Submitted by Rajan Dhall of FX Daily
Going into the MPC announcement later on the this morning, no one is expecting any change in policy, nor should they - now or indeed any time soon. We would expect this view to be shared by the broader spectrum of investors, but as we know, the reaction today hinges on whether we get any additions to the hawks that are Messrs McCafferty and Saunders, and this would be enough to send Cable on another rally higher, where would likely see the upper end of what we believe is the current range of 1.2500 to 1.3500.
For the economy, there really is no basis or just cause to hike rates in response to the higher inflation reading this week, driven by higher Oil prices and clothing. Clearly this would heap more discomfort on UK households, who are seeing real earnings diminishing as the latest jobs report highlighted yesterday. As such, we believe the MPC should grin and bear it and governor Carney will have to write his due letter to the Chancellor should the headline rate tip 3.0% in the months ahead.
As most of us know, exchange rate factors are largely why we are seeing CPI at current rates, and this is reflected in the damp readings in the other major economies - not least of all Europe and Canada, where their respective economies are enjoying strong growth.
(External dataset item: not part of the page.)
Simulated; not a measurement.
{"formula": "W2RuB2", "space_group": "Immm", "property": "orbital make-up of the electronic states", "method": {"name": "r²SCAN, with Löwdin's projections of the states", "program": "our DFT code", "known_error": "In our tests on 61 crystals, our DFT code and VASP agreed within 0.05 eV on a centre and 1 point on a share nine times in ten, but another choice of orbitals often changes a share by 10 to 60% of itself, and typically moves a centre by 0.1 eV, or by 0.3 for an early metal's d and 0.7 for a metal's p."}, "notes": ["Our DFT code projects the states on free atoms' orbitals, made orthogonal by Löwdin's method, and our own script averages over energy, so counts and shares are approximate.", "A shell's centre is the mean energy of the middle 80% of its filled states, over all its element's atoms, and its marks are the means around their 10% and 90% points. Its count includes its share of the bonds, so a formally empty shell has one too.", "Energies are from the Fermi level, and states are counted down to −12 eV, or −17 for W 5d and B 2p. A shell may have gaps between its marks, so its centre is a mean and needn't be a level. Weight in a distant band can pull a mark far out, and the centre too.", "Densities of states are of both spins, and are converged to about 5%, except beside narrow peaks and in dips. Those at the Fermi level are averaged over about 0.1 eV, so beside a steep edge they take in its tail.", "The rest of the states lies in shells that aren't named, such as most elements' outer s, or in no orbital, as between the atoms. Most metals' empty p shells aren't projected on, so their neighbours' counts and shares take in part of that weight.", "These states are calculated without spin–orbit coupling, which would split W 5d."], "caution": "The crystal's structure or ground state is in some doubt; see the notes after the results.", "structure": {"cell": {"a": 3.118, "b": 4.808, "c": 7.432}, "sites": [["W", "4i", 0, 0, 0.304], ["Ru", "2b", 0, 0.5, 0.5], ["B", "4g", 0, 0.3154, 0]], "relaxed_in": "r²SCAN", "starting_structure": "a calculated one from the Alexandria database"}, "values": {"filled_shells": {"W 5d": {"electrons_per_atom": 4.8, "centre_eV": -3.7, "lower_mark_eV": -7.6, "upper_mark_eV": -0.9}, "Ru 4d": {"electrons_per_atom": 7.2, "centre_eV": -3.81, "lower_mark_eV": -6.9, "upper_mark_eV": -0.8}, "B 2p": {"electrons_per_atom": 2.5, "centre_eV": -5.4, "lower_mark_eV": -9.0, "upper_mark_eV": -2.3}}, "states_at_the_fermi_level_per_eV_per_atom": 0.36, "mean_states_per_eV_per_atom_in_ranges_from_the_fermi_level": {"−1.5 to 0 eV": 0.47, "−0.3 to 0 eV": 0.39, "0 to 0.3 eV": 0.36, "0 to 1.5 eV": 0.46}, "shares_at_the_fermi_level_percent": {"W 5d": 53, "Ru 4d": 35, "B 2p": 8, "the rest": 4}, "states_at_the_fermi_level_per_eV_per_atom_of_its_element": {"W 5d": 0.47, "Ru 4d": 0.64, "B 2p": 0.075}}, "ground_state": {"method": "r²SCAN", "program": "our DFT code", "energy_above_hull_meV_per_atom": 18, "magnetic_order": "antiferromagnetic"}, "notes_on_the_results": {"notes": ["Within 1.5 eV of the Fermi level the density of states, per eV and atom and averaged over about 0.1 eV, is highest (0.62) at −1.40 eV. Within 1.5 eV of the Fermi level it is lowest (0.35) at −0.80 eV.", "The remaining notes are on the crystal's structure and ground state.", "The crystal lies 18 meV per atom above another structure of this formula, one built by analogy with a form of Mo₂RuB₂, in space group Pnnm.", "DFT often gives a metal weak moments that the real one lacks, so this one's may not be real."]}, "run_times": {"this_property": ["Our DFT code, r²SCAN single point with density of states (10 atoms, 12×12×12 k-mesh, 23×23×23 k-mesh for the density of states, spin-polarised): 2.9 min on 16 vCPUs (AMD EPYC)."]}}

In the UK we are not, the prospects of which are not exactly being helped by the decision to leave the EU! Carney should reiterate this later today.
We sense their is an air of regret in having pre-emptively cut rates last Aug in the immediate response to the Brexit vote. At the time the data was holding up and continued to do so in the months leading up to year end, but combined with this move was the needless hard line taken by Theresa May in her approach to the negotiations, which she has since had to temper, but which conspired to send the Pound sharply lower, and eventually through 1.2000 - albeit briefly. The currency move has been just as much instrumental in causing havoc on the economy - perhaps more so than the uncertainty that lies ahead. On this basis, we expect the BoE to limit any further damage to the economy and stick to the similar lines communicated at the last meeting.